Who’s in Charge?

Mapping Federal and State Hierarchies

One of the fastest ways to burn out in advocacy is talking to the wrong person with complete confidence.

It happens constantly. People direct anger at officials who lack authority, demand action from offices with no jurisdiction, and escalate issues to leaders who cannot legally intervene. The result is frustration on both sides and zero movement.

Advocacy becomes effective when you understand who actually has the power to act.

Authority Is Not the Same as Visibility

Public-facing officials are not always decision-makers.

Governors, members of Congress, and agency heads are visible. That does not mean they control every outcome tied to their name. Authority in government is layered, delegated, and constrained by law.

Understanding this distinction is Advocacy101.

If you want change, you must aim your effort at the level where the decision is actually made.

Federal vs. State: Start With Jurisdiction

The first question in any advocacy effort should be simple:

Is this a federal issue or a state issue?

Federal issues generally involve:

  • National programs and benefits

  • Federal agencies and regulations

  • Interstate policy

  • Federal funding streams

State issues generally involve:

  • Licensing and professional standards

  • State-level benefits and services

  • Education and local infrastructure

  • State implementation of federal programs

If you misidentify jurisdiction, even perfect advocacy will miss its target.

Federal Hierarchies: Who Does What

At the federal level, authority flows through multiple, overlapping structures.

Congress writes the law. Committees shape it. Leadership schedules it. Individual members influence it based on priorities and constituent pressure.

Federal agencies implement the law. Career staff execute policy. Political appointees set direction within legal boundaries.

Oversight comes from committees, inspectors general, and, ultimately, the courts.

No single person controls the entire system.

Effective federal advocacy often involves:

  • Engaging committee members, not just sponsors

  • Working with staff who draft and negotiate language

  • Understanding agency rulemaking timelines

  • Tracking oversight authority

State Hierarchies: Similar, But Not the Same

States mirror the federal structure but operate with different powers and fewer layers.

State legislatures pass laws. Governors sign or veto them. Agencies implement them.

However, states often have:

  • Independently elected officials

  • Appointed boards and commissions

  • County-level administrators with real authority

Local implementation can vary widely, even within the same state. This is why a policy that looks solid at the Capitol may fail in practice.

State advocacy must account for this fragmentation.

Agencies Are Not Monoliths

Agencies are often treated as single entities.
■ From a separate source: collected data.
Hole transport in tin niobium oxide (SnNb₂O₆) in R3 was studied in HSE06+SOC, where its thermopower S with 1e+18 carriers/cm³ at 600 K equals 749 μV K⁻¹, its thermopower S with 1e+19 carriers/cm³ at 600 K equals 551 μV K⁻¹, its thermopower S with 1e+20 carriers/cm³ at 600 K equals 351 μV K⁻¹ and its thermopower S with 1e+21 carriers/cm³ at 600 K equals 141 μV K⁻¹.

Within HSE06+SOC, free carriers (electrons) in strontium scandium aluminum oxide (Sr₂ScAlO₅) in Ima2 is found to have a thermopower S with 1e+18 carriers/cm³ at 600 K of -500 μV K⁻¹, a thermopower S with 1e+19 carriers/cm³ at 600 K of -304 μV K⁻¹ and a thermopower S with 1e+20 carriers/cm³ at 600 K of -129 μV K⁻¹.

Hole transport in zinc indium tin phosphide (ZnIn₂SnP₄) in I-42m was studied in r²SCAN+SOC, where its thermopower S with 1e+18 carriers/cm³ at 600 K equals 627 μV K⁻¹, its thermopower S with 1e+19 carriers/cm³ at 600 K equals 429 μV K⁻¹, its thermopower S with 1e+20 carriers/cm³ at 600 K equals 240 μV K⁻¹ and its thermopower S with 1e+21 carriers/cm³ at 600 K equals 87 μV K⁻¹.

Hole transport in weberite-type Na₂Te₂O₇ was studied in r²SCAN+SOC (remark: The holes are so heavy that they may hop rather than move in bands, which the calculation assumes), where its thermopower S with 1e+18 carriers/cm³ at 600 K equals 793 μV K⁻¹, its thermopower S with 1e+19 carriers/cm³ at 600 K equals 594 μV K⁻¹, its thermopower S with 1e+20 carriers/cm³ at 600 K equals 396 μV K⁻¹ and its thermopower S with 1e+21 carriers/cm³ at 600 K equals 194 μV K⁻¹.

Holes in BaCa2S3 in P-3m1 was studied in HSE06+SOC, where its thermopower S with 1e+18 carriers/cm³ at 600 K equals 619 μV K⁻¹, its thermopower S with 1e+19 carriers/cm³ at 600 K equals 423 μV K⁻¹, its thermopower S with 1e+20 carriers/cm³ at 600 K equals 241 μV K⁻¹ and its thermopower S with 1e+21 carriers/cm³ at 600 K equals 102 μV K⁻¹.

Within r²SCAN+SOC, electrons in Sb2TeSe2 in R3m (remark: The undoped crystal's own electrons and holes change the coefficient by 10 μV/K or more up to 10¹⁹ per cm³ at 600 K and up to 10¹⁹ at 900 K, and the second set's often at heavier doping and lower temperature too. Those values, of which some even have their sign reversed, hang on the gap, and on giving electrons and holes the same relaxation time. r2SCAN usually makes a gap too narrow. HSE06 gives these bands a gap of 0.32 eV) is found to have a thermopower S with 1e+18 carriers/cm³ at 600 K of -31 μV K⁻¹, a thermopower S with 1e+19 carriers/cm³ at 600 K of -202 μV K⁻¹ and a thermopower S with 1e+20 carriers/cm³ at 600 K of -111 μV K⁻¹.

Within HSE06+SOC, free carriers (electrons) in C₁₀H₂₄BrN₂NaO₅ in C2 is found to have a thermopower S with 1e+18 carriers/cm³ at 600 K of -675 μV K⁻¹, a thermopower S with 1e+19 carriers/cm³ at 600 K of -478 μV K⁻¹, a thermopower S with 1e+20 carriers/cm³ at 600 K of -288 μV K⁻¹ and a thermopower S with 1e+21 carriers/cm³ at 600 K of -132 μV K⁻¹.

Free carriers (electrons) in γ′-GaSe was studied in r²SCAN+SOC, where its thermopower S with 1e+18 carriers/cm³ at 600 K equals -478 μV K⁻¹, its thermopower S with 1e+19 carriers/cm³ at 600 K equals -299 μV K⁻¹, its thermopower S with 1e+20 carriers/cm³ at 600 K equals -162 μV K⁻¹ and its thermopower S with 1e+21 carriers/cm³ at 600 K equals -77 μV K⁻¹.

Holes in Sr3Ta2O8 in C2/c was studied in HSE06+SOC (remark: The holes are so heavy that they may hop rather than move in bands, which the calculation assumes), where its thermopower S with 1e+18 carriers/cm³ at 600 K equals 792 μV K⁻¹, its thermopower S with 1e+19 carriers/cm³ at 600 K equals 594 μV K⁻¹, its thermopower S with 1e+20 carriers/cm³ at 600 K equals 395 μV K⁻¹ and its thermopower S with 1e+21 carriers/cm³ at 600 K equals 194 μV K⁻¹.

Hole transport in calcium copper arsenide (CaCu₄As₂) in R-3m was studied in r²SCAN+SOC (remark: The undoped crystal's own electrons and holes change the coefficient by 10 μV/K or more up to 10²¹ per cm³ at 300 K, up to 10²¹ at 600 K and up to 10²¹ at 900 K, and the second set's often at heavier doping and lower temperature too. Those values, of which some even have their sign reversed, hang on the overlap, and on giving electrons and holes the same relaxation time. r2SCAN can close a real gap. HSE06 gives these bands no gap), where its thermopower S with 1e+18 carriers/cm³ at 600 K equals -18 μV K⁻¹, its thermopower S with 1e+19 carriers/cm³ at 600 K equals -18 μV K⁻¹, its thermopower S with 1e+20 carriers/cm³ at 600 K equals -19 μV K⁻¹ and its thermopower S with 1e+21 carriers/cm³ at 600 K equals -20 μV K⁻¹.

Hole transport in copper indium zirconium sulfide (CuInZrS₃) in Cmcm was studied in r²SCAN+SOC (remark: The undoped crystal's own electrons and holes change the coefficient by 10 μV/K or more up to 10¹⁸ per cm³ at 600 K and up to 10¹⁹ at 900 K, and the second set's often at heavier doping and lower temperature too. Those values hang on the gap, and on giving electrons and holes the same relaxation time. r2SCAN usually makes a gap too narrow. HSE06 gives these bands a gap of 1.14 eV), where its thermopower S with 1e+18 carriers/cm³ at 600 K equals 568 μV K⁻¹, its thermopower S with 1e+19 carriers/cm³ at 600 K equals 391 μV K⁻¹, its thermopower S with 1e+20 carriers/cm³ at 600 K equals 204 μV K⁻¹ and its thermopower S with 1e+21 carriers/cm³ at 600 K equals 78 μV K⁻¹.

Within r²SCAN+SOC, hole transport in Pb₂VO₂F₅ in P-1 is found to have a thermopower S with 1e+18 carriers/cm³ at 600 K of 727 μV K⁻¹, a thermopower S with 1e+19 carriers/cm³ at 600 K of 528 μV K⁻¹, a thermopower S with 1e+20 carriers/cm³ at 600 K of 331 μV K⁻¹ and a thermopower S with 1e+21 carriers/cm³ at 600 K of 138 μV K⁻¹.

Hole transport in Na₂TiOS₂ in P2₁/c was studied in HSE06+SOC, where its thermopower S with 1e+18 carriers/cm³ at 600 K equals 775 μV K⁻¹, its thermopower S with 1e+19 carriers/cm³ at 600 K equals 577 μV K⁻¹, its thermopower S with 1e+20 carriers/cm³ at 600 K equals 379 μV K⁻¹ and its thermopower S with 1e+21 carriers/cm³ at 600 K equals 188 μV K⁻¹.

Free carriers (electrons) in indium gallium oxide (In₃GaO₆) in Cmc2₁ was studied in r²SCAN+SOC, where its thermopower S with 1e+18 carriers/cm³ at 600 K equals -376 μV K⁻¹, its thermopower S with 1e+19 carriers/cm³ at 600 K equals -189 μV K⁻¹ and its thermopower S with 1e+20 carriers/cm³ at 600 K equals -59 μV K⁻¹.

Within r²SCAN+SOC, free carriers (electrons) in potassium tin sulfide (K₂Sn₂S₅) in C2/c is found to have a thermopower S with 1e+18 carriers/cm³ at 600 K of -616 μV K⁻¹, a thermopower S with 1e+19 carriers/cm³ at 600 K of -418 μV K⁻¹, a thermopower S with 1e+20 carriers/cm³ at 600 K of -229 μV K⁻¹ and a thermopower S with 1e+21 carriers/cm³ at 600 K of -77 μV K⁻¹.

Free carriers (electrons) in Sn₂IF₃ in Cmcm was studied in HSE06+SOC, where its thermopower S with 1e+18 carriers/cm³ at 600 K equals -656 μV K⁻¹, its thermopower S with 1e+19 carriers/cm³ at 600 K equals -459 μV K⁻¹, its thermopower S with 1e+20 carriers/cm³ at 600 K equals -272 μV K⁻¹ and its thermopower S with 1e+21 carriers/cm³ at 600 K equals -112 μV K⁻¹.

Hole transport in potassium palladium fluoride (K₂PdF₆) in P-3m1 was studied in HSE06+SOC (remark: The holes are so heavy that they may hop rather than move in bands, which the calculation assumes), where its thermopower S with 1e+18 carriers/cm³ at 600 K equals 837 μV K⁻¹, its thermopower S with 1e+19 carriers/cm³ at 600 K equals 639 μV K⁻¹, its thermopower S with 1e+20 carriers/cm³ at 600 K equals 440 μV K⁻¹ and its thermopower S with 1e+21 carriers/cm³ at 600 K equals 240 μV K⁻¹.

Within HSE06+SOC, free carriers (electrons) in Ca₄BiSbO in I4mm is found to have a thermopower S with 1e+18 carriers/cm³ at 600 K of -438 μV K⁻¹, a thermopower S with 1e+19 carriers/cm³ at 600 K of -246 μV K⁻¹ and a thermopower S with 1e+20 carriers/cm³ at 600 K of -100 μV K⁻¹.

Free carriers (electrons) in barium platinum fluoride (BaPtF) in R-3m was studied in HSE06+SOC, where its thermopower S with 1e+18 carriers/cm³ at 600 K equals -452 μV K⁻¹, its thermopower S with 1e+19 carriers/cm³ at 600 K equals -263 μV K⁻¹ and its thermopower S with 1e+20 carriers/cm³ at 600 K equals -101 μV K⁻¹.

Within r²SCAN+SOC, hole transport in NaIO₂F₂ in Cmcm is found to have a thermopower S with 1e+18 carriers/cm³ at 600 K of 843 μV K⁻¹, a thermopower S with 1e+19 carriers/cm³ at 600 K of 644 μV K⁻¹, a thermopower S with 1e+20 carriers/cm³ at 600 K of 446 μV K⁻¹ and a thermopower S with 1e+21 carriers/cm³ at 600 K of 245 μV K⁻¹.

Free carriers (electrons) in cubic ZrW₂O₈ in P2₁3 was studied in r²SCAN+SOC, where its thermopower S with 1e+18 carriers/cm³ at 600 K equals -761 μV K⁻¹, its thermopower S with 1e+19 carriers/cm³ at 600 K equals -562 μV K⁻¹, its thermopower S with 1e+20 carriers/cm³ at 600 K equals -363 μV K⁻¹ and its thermopower S with 1e+21 carriers/cm³ at 600 K equals -157 μV K⁻¹.

Within HSE06+SOC, hole transport in indium aluminum fluoride (In₂AlF₉) in P321 is found to have a thermopower S with 1e+18 carriers/cm³ at 600 K of 858 μV K⁻¹, a thermopower S with 1e+19 carriers/cm³ at 600 K of 659 μV K⁻¹, a thermopower S with 1e+20 carriers/cm³ at 600 K of 461 μV K⁻¹ and a thermopower S with 1e+21 carriers/cm³ at 600 K of 262 μV K⁻¹.

Within r²SCAN+SOC, electrons in AsSeI in P21/c is found to have a thermopower S with 1e+18 carriers/cm³ at 600 K of -630 μV K⁻¹, a thermopower S with 1e+19 carriers/cm³ at 600 K of -433 μV K⁻¹, a thermopower S with 1e+20 carriers/cm³ at 600 K of -244 μV K⁻¹ and a thermopower S with 1e+21 carriers/cm³ at 600 K of -91 μV K⁻¹.

Within HSE06+SOC, free carriers (electrons) in silver cadmium gallium telluride (AgCdGaTe₃) in Cm is found to have a thermopower S with 1e+18 carriers/cm³ at 600 K of -312 μV K⁻¹, a thermopower S with 1e+19 carriers/cm³ at 600 K of -162 μV K⁻¹ and a thermopower S with 1e+20 carriers/cm³ at 600 K of -114 μV K⁻¹.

They are not.

Within any agency, authority is divided among:

  • Policy offices

  • Operations divisions

  • Legal counsel

  • Regional or district offices

An answer from one division may not bind another. A promise from leadership may stall at implementation(and often does when it comes to agencies like the VA and DoW/DoD).

Advocacy that ignores internal structure often gets stuck.

Staff Are Power Multipliers

Staff are not obstacles. They are the operating system.

They advise elected officials, draft legislation, manage portfolios, and coordinate across offices. In many cases, they understand the issue more deeply than the official whose name is on the door.

Knowing which staffer handles your issue is often more important than securing a photo with the official.

Why Mapping Matters

When advocates map authority correctly, several things happen:

  • Messages become more targeted

  • Effort becomes more efficient

  • Responses become more substantive

  • Burnout decreases

When mapping is ignored, advocates waste time yelling uphill or knocking on closed doors.

The Bottom Line

Government power is not intuitive. It is layered, constrained, and often intentionally opaque.

Advocacy is not about finding the loudest office. It is about finding the right one.

When you understand who is in charge, you stop shouting into the void and start applying pressure where it actually works.

And that is when things begin to move.